The Sheffield Pavilion 2009 is a limited edition DVD of specially commissioned and existing video works by eleven Sheffield-based artists Richard Bartle, Chloë Brown, Katie Davies, Hondartza Fraga, Steve Hawley, Esther Johnson, Tony Kemplen, Haroon Mirza, Paul Morrison, No Fixed Abode and Third Angel.
The Sheffield Pavilion 2009 was first screened and distributed during the opening days of the 11th Istanbul Biennial at Büyük Londra Hotel, presenting the work of Sheffield-based artists and promoting contemporary art activity taking place in Sheffield, UK in an international context. It features an essay by artist / curator Ian White and is designed by renowned Sheffield-based design firm The Designers Republic.
This was the second Sheffield Pavilion, the first having taken the form of a book presenting new work by ten Sheffield-based artists, which was launched at the Venice Biennale and distributed at Documenta and Munster during the ‘grand tour’ of coinciding art events in 2007.
The construct of the ‘Pavilion’ (a temporary structure used for leisure, entertainment or exhibition) has again been used to structure the project and the artists’ contributions. A nomadic pavilion is easy to pack up and move on to further seek its audience and it can respond to the migratory movements of the art world with equal levels of critique and complicity.

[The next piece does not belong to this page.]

At the ML-r2SCAN level, Au2Sc (space group P-31m) shows an imaginary dielectric function ε2 (interband only) at 0.75 eV of 14.4.
At the ML-r2SCAN level, GaPd5As (space group P4/mmm) shows an imaginary dielectric function ε2 (interband only) at 0.75 eV of 33.5.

The works span from considerations of the possible future of a quarry for a notional property development (No Fixed Abode) to the peculiar phenomena of the English model village (Steve Hawley); from the contradictory status of music in the Islamic faith (Haroon Mirza) to the complex citizenship ceremonies instigated by British municipal councils (Katie Davies). They include a presentation of overlaid images of each world leader during George W Bush’s tenure in the White House (where the dictatorships have static, clear images and heads of democratic states are overlaid like palimpsest) (Richard Bartle), an exploration of the architecture of a car park in relation to Coleridge’s stately pleasure dome in Kubla Khan (Tony Kemplen) and a unique portrait of Sheffield’s (in)famous Park Hill estate, created during an eclipse period between clearance and reinvention (Esther Johnson). Other works feature flawed footage of Saturn reedited (Hondartza Fraga), a description of the world from space if all you could see of it were the series of images carried on the Voyager satellites (Third Angel), an alien landscape of eternal midnight sunshine on the edge of the arctic circle (Chloë Brown) and a re-presentation of landscape through modified fragments of atmospheric imagery (Paul Morrison).